SHAKESPEARE ON THEATRE: On Theatre Series
Ed: Nick de Somogyi
Nick Hern Books
Pub: 2012. ISBN: 978 1 84842 079
Cover price: 10.99
Review: Rod Dungate, 06 06 12
It’s size is bigger than the sum of its parts.
This remarkable little book is one of two that begin a new series for Nick Hern Books – the On Theatre Series. As NHB describes the series ‘ What the world’s greatest dramatists had to say about theatre in their own words.’
So, one expects editor Nick de Somogyi’s book will be a nice little dip-into read – a collection of neat things we can quote from Bill and make ourselves sound clever.

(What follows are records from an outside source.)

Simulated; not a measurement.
{"formula": "VNi4P2", "space_group": "P4_2/mnm", "property": "orbital make-up of the electronic states", "method": {"name": "r²SCAN, with Löwdin's projections of the states", "program": "our DFT code", "known_error": "In our tests on 61 crystals, our DFT code and VASP agreed within 0.05 eV on a centre and 1 point on a share nine times in ten, but another choice of orbitals often changes a share by 10 to 60% of itself, and typically moves a centre by 0.1 eV, or by 0.3 for an early metal's d and 0.7 for a metal's p."}, "notes": ["Our DFT code projects the states on free atoms' orbitals, made orthogonal by Löwdin's method, and our own script averages over energy, so counts and shares are approximate.", "A shell's centre is the mean energy of the middle 80% of its filled states, over all its element's atoms, and its marks are the means around their 10% and 90% points. Its count includes its share of the bonds, so a formally empty shell has one too.", "Energies are from the Fermi level, and states are counted down to −12 eV, or −17 for V 3d and P 3p. A shell may have gaps between its marks, so its centre is a mean and needn't be a level. Weight in a distant band can pull a mark far out, and the centre too.", "Densities of states are of both spins, and are converged to about 5%, except beside narrow peaks and in dips. Those at the Fermi level are averaged over about 0.1 eV, so beside a steep edge they take in its tail.", "The rest of the states lies in shells that aren't named, such as most elements' outer s, or in no orbital, as between the atoms. Most metals' empty p shells aren't projected on, so their neighbours' counts and shares take in part of that weight.", "The remaining notes are on the crystal's structure and ground state.", "A non-collinear magnetic order, of which none was calculated, may be lower.", "r²SCAN can give a metal moments that are too large, or that the real one lacks, and can choose the wrong order."], "caution": "The crystal's structure or ground state is in some doubt; see the notes after the results.", "values": {"filled_shells": {"V 3d": {"electrons_per_atom": 3.9, "centre_eV": -1.73, "lower_mark_eV": -5.0, "upper_mark_eV": -0.3}, "Ni 3d": {"electrons_per_atom": 8.8, "centre_eV": -2.47, "lower_mark_eV": -4.7, "upper_mark_eV": -0.9}, "P 3p": {"electrons_per_atom": 3.8, "centre_eV": -5.7, "lower_mark_eV": -7.6, "upper_mark_eV": -2.2}}, "states_at_the_fermi_level_per_eV_per_atom": 0.51, "mean_states_per_eV_per_atom_in_ranges_from_the_fermi_level": {"−1.5 to 0 eV": 1.14, "−0.3 to 0 eV": 0.64, "0 to 0.3 eV": 0.47, "0 to 1.5 eV": 0.52}, "shares_at_the_fermi_level_percent": {"Ni 3d": 53, "V 3d": 29, "P 3p": 11, "the rest": 7}, "states_at_the_fermi_level_per_eV_per_atom_of_its_element": {"V 3d": 1.05, "Ni 3d": 0.47, "P 3p": 0.2}}, "structure": {"cell": {"a": 6.807, "c": 3.472}, "sites": [["V", "2a", 0, 0, 0], ["Ni", "8i", 0.1746, 0.5752, 0], ["P", "4f", 0.2734, 0.2734, 0]], "relaxed_in": "r²SCAN", "starting_structure": "a calculated one from the Alexandria database"}, "ground_state": {"method": "r²SCAN", "program": "our DFT code", "energy_above_hull_meV_per_atom": 51, "magnetic_order": "antiferromagnetic"}, "notes_on_the_results": {"notes": ["Within 1.5 eV of the Fermi level the density of states, per eV and atom and averaged over about 0.1 eV, is highest (1.85) at −1.25 eV. Within 1.5 eV of the Fermi level it is lowest (0.31) at the upper end of that range.", "The remaining notes are on the crystal's structure and ground state.", "In its magnetic order, a distortion shifts atoms by up to 0.04 Å, which is averaged out in the structure that is given."]}, "run_times": {"this_property": ["Our DFT code, r²SCAN single point with density of states (56 atoms, 75 k-points, 540-point k-mesh for the density of states, spin-polarised): 20 min on 16 vCPUs (Intel Xeon)."]}}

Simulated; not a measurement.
{"formula": "V7Ga3H2", "space_group": "Cmmm", "property": "plasma frequency and Fermi velocity", "method": {"name": "r²SCAN", "program": "The DFT code and BoltzTraP2 26.3.1", "known_error": "In our tests on 28 metals, its plasma frequencies missed the measured ones by 13% in the median and were mostly too high, most of all in the magnets Fe and FeSn, at 1.7 and 2.6 times the measured."}, "notes": ["BoltzTraP2 interpolated the bands from 663 irreducible k-points. The sums over the Fermi surface are at 300 K, without spin–orbit coupling. The plasma frequency is Drude's, unscreened. All electrons are taken to have one mean free path λ, which isn't calculated. Correlations that make electrons heavier are left out."], "values": {"plasma_frequency_eV": 2.85, "rms_fermi_velocity_1e5_m_per_s": 2.74, "resistivity_times_mean_free_path_1e-16_ohm_m2": 17.5, "lowest_plasma_frequency_eV": 2.36, "highest_plasma_frequency_eV": 3.21, "resistivity_times_mean_free_path_along_best_axis_1e-16_ohm_m2": 14.5, "resistivity_times_mean_free_path_along_worst_axis_1e-16_ohm_m2": 24.4}, "structure": {"cell": {"a": 3.678, "b": 19.923, "c": 3.782}, "sites": [["V", "2a", 0, 0, 0], ["V", "4i", 0, 0.2026, 0], ["V", "4i", 0, 0.3983, 0], ["V", "4j", 0, 0.0989, 0.5], ["Ga", "2c", 0.5, 0, 0.5], ["Ga", "4j", 0, 0.3031, 0.5], ["H", "4i", 0, 0.0989, 0]], "relaxed_in": "r²SCAN", "starting_structure": "a calculated one from the Open Quantum Materials Database"}, "ground_state": {"method": "r²SCAN", "program": "dft", "energy_above_hull_meV_per_atom": 0, "magnetic_order": "none"}, "notes_on_the_results": {"notes": ["The plasma frequency is 3.21 eV along a, 2.92 along b and 2.36 along c, with a root mean square of 2.85. On their own k-mesh, these sums have 0.48 states per eV and atom at the Fermi level.", "The resistivity times λ is 14.5 × 10⁻¹⁶ Ω m² along a, 16.3 along b and 24.4 along c, with a harmonic mean of 17.5."]}, "run_times": {"this_property": ["r²SCAN single point with band energies, 5 runs (12 atoms, 432 k-points): from 4 s (bands at 108 k-points) to 22 s (bands at 663 k-points) on 16 vCPUs, summing to 61 s.", "BoltzTraP2, band interpolation and Boltzmann transport, 3 runs (12 atoms): from 3 s (7 bands, 108 irreducible k-points) to 4 s (8 bands, 663 irreducible k-points) on 4 vCPUs (AMD EPYC), summing to 10 s.", "Together these used 17 vCPU-minutes."]}}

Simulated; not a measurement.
{"formula": "V3Cr2Mn", "space_group": "P4/mmm", "property": "magnetic ground state among collinear orders", "method": {"name": "r²SCAN", "program": "dft", "known_error": "On metals of V to Ni other than oxides and halides in our tests, it told rightly whether a magnet has a net moment or is an antiferromagnet in 82 of 96, made strong magnets' net moments 14% too large on average, and gave moments to 13 of 22 that have no magnetic order. Its competing phases and elements may have used any of our builds. Put on one zero, their energies agreed within 0.13 meV per atom in nine of ten, but about one magnetic run in fifty ended in another state."}, "notes": ["The moments are spins alone, and a site's is that within a sphere whose radius is about 0.4 of its atom's shortest bond.", "A label such as V1 counts that element's sites, in the structure's order.", "Moments that are too large can reverse the polarisation's sign, as they do in iron.", "r²SCAN puts the magnetic metals Cr, Fe and Co too low in energy beside many of their compounds, so one that has been made can seem unstable, most of all where that element is among its competing phases.", "In our tests r²SCAN made most magnetic metals' net moments too large, a few by over half. A weak moment can be several times too large, and even a large one may not be real."], "caution": "Some of these results are doubtful; see the notes after them.", "values": {"magnetic_order": "ferrimagnetic", "kind_of_order_is_decided_in_this_method": true, "net_moment_μB_per_formula_unit": 1.38, "magnetisation_T": 0.21, "site_moments_μB": {"V1": -1.07, "V2": -1.38, "Cr": 1.73, "Mn": 2.18}, "spin_polarisation_at_fermi_level_percent": -66, "list_of_orders": [{"order": "the ground state's order (spins opposed in all of the Cr–V2 pairs at 2.54 Å and all of the Mn–V2 pairs at 2.55 Å)", "energy_meV_per_magnetic_atom": 0}, {"order": "spins opposed in none of the Cr–V2 pairs at 2.54 Å and all of the Mn–V2 pairs at 2.55 Å (0.2 to 0.8 μB on V, 0.9 μB on Cr and 1.1 μB on Mn)", "energy_meV_per_magnetic_atom": 76}, {"order": "spins opposed in none of the Cr–V2 pairs at 2.54 Å and all of the Mn–V2 pairs at 2.55 Å (0.2 to 0.8 μB on V, 0.9 μB on Cr and 1.0 μB on Mn)", "energy_meV_per_magnetic_atom": 76}]}, "structure": {"cell": {"a": 2.944, "c": 8.814}, "sites": [["V", "1a", 0, 0, 0], ["V", "2g", 0, 0, 0.3325], ["Cr", "2h", 0.5, 0.5, 0.168], ["Mn", "1d", 0.5, 0.5, 0.5]], "relaxed_in": "r²SCAN", "starting_structure": "a calculated one from the Open Quantum Materials Database"}, "ground_state": {"method": "r²SCAN", "program": "dft", "energy_above_hull_meV_per_atom": 15}, "notes_on_the_results": {"notes": ["By their coarse meshes of k-points, the list's energies can be several meV off.", "The polarisation is averaged over about 0.1 eV, and is negative since it favours the minority spin.", "Spins are opposed in all of the Cr–V2 pairs at 2.54 Å and in all of the Mn–V2 pairs at 2.55 Å.", "This is the lowest state found from 43 collinear starts. The list's distances and energies, per V or Cr or Mn atom, are from rougher runs with fewer k-points, on the structure relaxed from parallel spins. Some spins of a parallel start turned over by themselves, so there is no relaxed parallel state to compare with. The list leaves out further states, from +76 up."]}}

But the high quality of NHBs is maintained here, with a vengeance. Somogyi’s incredibly well-informed compilation is more of a thesis on Renaissance English theatre.

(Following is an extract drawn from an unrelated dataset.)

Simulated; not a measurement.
{"formula": "Zn4(P2S6)3", "space_group": "C2/m", "property": "effective masses", "method": {"name": "r²SCAN+rVV10 without spin–orbit coupling or phonons, as the bare bands' conductivity masses, averaged over each edge's carriers at 300 K", "program": "The DFT code and BoltzTraP2 26.3.1", "known_error": "In our tests against HSE06 with spin–orbit coupling, r²SCAN's mean masses were 8% off for the electrons of 12 semiconductors and 13% off for the holes of nine, which were mostly too light."}, "notes": ["The layers lie in the ab plane.", "A carrier's mass is the harmonic mean over directions.", "The distance to the next band is the least at one k-point, among the states within 0.1 eV of the edge.", "Coordinates of k are in the reciprocal axes of the conventional cell.", "The remaining notes are on the crystal's structure and ground state.", "The gap in r²SCAN+rVV10 is typically 20 to 30% too narrow, by our tests."], "values": {"electron_mass_mₑ": 2.4, "electron_masses_by_direction_mₑ": {"at 2° from a": 1.3, "along b": 2.2, "at 2° from the normal to the ab plane": 25}, "electron_mass_within_layers_mₑ": 1.7, "electron_density_of_states_mass_mₑ": 3.4, "effective_density_of_conduction_states_at_300_K_per_cm3": 1.6e+20, "conduction_bottom_at": "Γ", "distance_to_the_next_conduction_band_eV": 0.23, "hole_mass_mₑ": 1.6, "hole_masses_by_direction_mₑ": {"along b": 0.69, "at 27° from the normal to the ab plane": 3.0, "at 27° from a": 7.7}, "hole_mass_within_layers_mₑ": 1.2, "hole_density_of_states_mass_mₑ": 2.9, "effective_density_of_valence_states_at_300_K_per_cm3": 1.2e+20, "valence_top_at": "zone-boundary point k = (1, 0, 0)", "distance_to_the_next_valence_band_eV": 0.09}, "structure": {"cell": {"a": 18.169, "b": 10.608, "c": 6.531, "beta": 95.74}, "sites": [["Zn", "8j", 0.1255, 0.1738, 0.1751], ["P", "4i", 0.0241, 0, 0.8495], ["P", "4i", 0.2805, 0, 0.1228], ["P", "4i", 0.3751, 0, 0.7923], ["S", "4i", 0.0733, 0, 0.3441], ["S", "4i", 0.2583, 0, 0.7954], ["S", "4i", 0.3966, 0, 0.119], ["S", "8j", 0.0804, 0.1621, 0.829], ["S", "8j", 0.0842, 0.3498, 0.3419], ["S", "8j", 0.2474, 0.3383, 0.7469]], "relaxed_in": "r²SCAN+rVV10", "starting_structure": "a measured one from the Crystallography Open Database"}, "ground_state": {"method": "r²SCAN+rVV10", "program": "dft", "energy_above_hull_meV_per_atom": 0, "magnetic_order": "none"}, "run_times": {"this_property": ["r²SCAN+rVV10 single point with band energies, 6 runs (28 atoms, 24 k-points): from 5 s (bands at 1 k-point) to 34 s (bands at 216 k-points) on 16 vCPUs (AMD EPYC), summing to 2.4 min.", "BoltzTraP2, band interpolation and Boltzmann transport (28 atoms, 6 bands, 470 irreducible k-points): 4 s on 4 vCPUs (AMD EPYC).", "Together these used 38 vCPU-minutes."]}}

Somogyi examines all aspects of theatre – audience, buildings, acting, line-learning, nothing, it seems, is left out. Using Shakespeare and his contemporary writers and theatre-goers, he explains how it was and then demonstrates with many extracts how Shakespeare absorbed these processes and uses them to extend meaning in his plays.

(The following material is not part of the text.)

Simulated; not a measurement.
{"formula": "Na3CrCl6", "space_group": "P-31c", "property": "effective masses", "method": {"name": "r²SCAN+U without spin–orbit coupling or phonons, as the bare bands' conductivity masses, averaged over each edge's carriers at 300 K", "program": "The DFT code and BoltzTraP2 26.3.1"}, "notes": ["A carrier's mass is the harmonic mean over directions.", "The distance to the next band is the least at one k-point, among the states within 0.1 eV of the edge.", "A density-of-states mass is that of one band with both spins which would hold as many carriers.", "The moments are held in their order, which a real crystal may have lost at 300 K. Another order, even of nearly the same energy, can halve or double a heavy mass.", "These masses can depend strongly on the U, and with the same U two codes differed by a quarter in one of our tests. Real carriers in such a crystal may hop as small polarons, which are left out.", "Coordinates of k are in the reciprocal axes of the conventional cell.", "The remaining notes are on the crystal's structure and ground state.", "In our tests on five chlorides and bromides, the gap in r²SCAN with a U was up to 1.5 eV too narrow.", "r²SCAN+U can choose the wrong magnetic order, or give one to a crystal that really has none."], "caution": "Some of these results are doubtful; see the notes after them.", "structure": {"cell": {"a": 6.801, "c": 12.055}, "sites": [["Na", "2a", 0, 0, 0.25], ["Na", "4f", "1/3", "2/3", 0.5408], ["Cr", "2c", "1/3", "2/3", 0.25], ["Cl", "12i", 0.0562, 0.379, 0.1344]], "relaxed_in": "r²SCAN+U (U = 1 eV on Cr)", "starting_structure": "a calculated one from the Materials Project"}, "values": {"electron_mass_mₑ": 8.5, "electron_masses_by_direction_mₑ": {"in the ab plane": 14, "along c": 4.8}, "electron_density_of_states_mass_mₑ": 7.4, "effective_density_of_conduction_states_at_300_K_per_cm3": 5.1e+20, "conduction_bottom_at": "near k = (0.67, −0.33, 0.33)", "distance_to_the_next_conduction_band_of_its_spin_eV": 0.0, "distance_to_the_conduction_bottom_of_the_other_spin_eV": 1.37, "hole_mass_mₑ": 12, "hole_masses_by_direction_mₑ": {"in the ab plane": 11, "along c": 16}, "hole_density_of_states_mass_mₑ": 13, "effective_density_of_valence_states_at_300_K_per_cm3": 1.2e+21, "valence_top_at": "near k = (0.5, 0, 0.25)", "distance_to_the_next_valence_band_of_its_spin_eV": 0.0, "distance_to_the_valence_top_of_the_other_spin_eV": 0.19}, "ground_state": {"method": "r²SCAN+U", "program": "dft", "energy_above_hull_meV_per_atom": 2, "magnetic_order": "ferromagnetic", "kind_of_order_is_decided_in_this_method": false}, "notes_on_the_results": {"notes": ["HSE06 puts the valence top near k = (0.67, −0.33, 0.33), so the holes' masses may differ from these.", "A check of the slopes at some points suggests that the interpolation makes the holes about 11% too heavy.", "The remaining notes are on the crystal's structure and ground state.", "The magnetic order is undecided, since the lowest states are too close to rank with confidence.", "The gap depends on the order: in r²SCAN+U and on the same k-points, another state, with opposed spins and no net moment, has a gap that is 0.05 eV wider."], "on_the_method": {"known_error": "We have no test on magnets or on bands as narrow as its electrons' and holes', whose masses depend strongly on the functional and the U, and whose real carriers often hop as small polarons."}}, "run_times": {"this_property": ["r²SCAN+U single point with band energies, 6 runs (20 atoms, 108 k-points, spin-polarised): from 11 s (bands at 1 k-point) to 74 s (bands at 320 k-points) on 16 vCPUs (AMD EPYC), summing to 4.3 min.", "BoltzTraP2, band interpolation and Boltzmann transport (20 atoms, 28 bands, 168 irreducible k-points): 9 s on 4 vCPUs (Intel Xeon).", "Together these used 69 vCPU-minutes."]}}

For instance, Somogyi explains how the rapid turn-over of plays and the actors’ constant need to rapidly learn lines, must have meant that drying (forgetting lines) must have been a not-unknown occurrence. He then draws our attention to Shakespeare’s use of this in the delightful scene with Moth in Love’s Labours Lost. And we now see this scene in a new light.
There are sections devoted to areas of stage-craft you’ve probably never even thought of . . . beards for instance. Somogyi quotes inventories from The Globe from 1550 which indicate four ready-made beards and from 1605 which indicate three. But best reminds us of Bottom’s list in Midsummer Night’s Dream: ‘I will discharge it in either your straw-colour beard – your orange-tawny beard – your purple-in-grain beard – your French-crown-colour beard, your perfect yellow.’ Clearly Bottom, a regular theatre-goer, had a penchant for property beards.
And have you ever wondered why it’s called dressing-up? Somogyi suggests a reason.
My favourite quote of all, though, is not from Shakespeare but from Webster, on audiences and actors: ‘Sit in a full theatre and you will think you see so many lines drawn from the circumference of so many ears, while the actor is in the centre.’ How beautiful is that?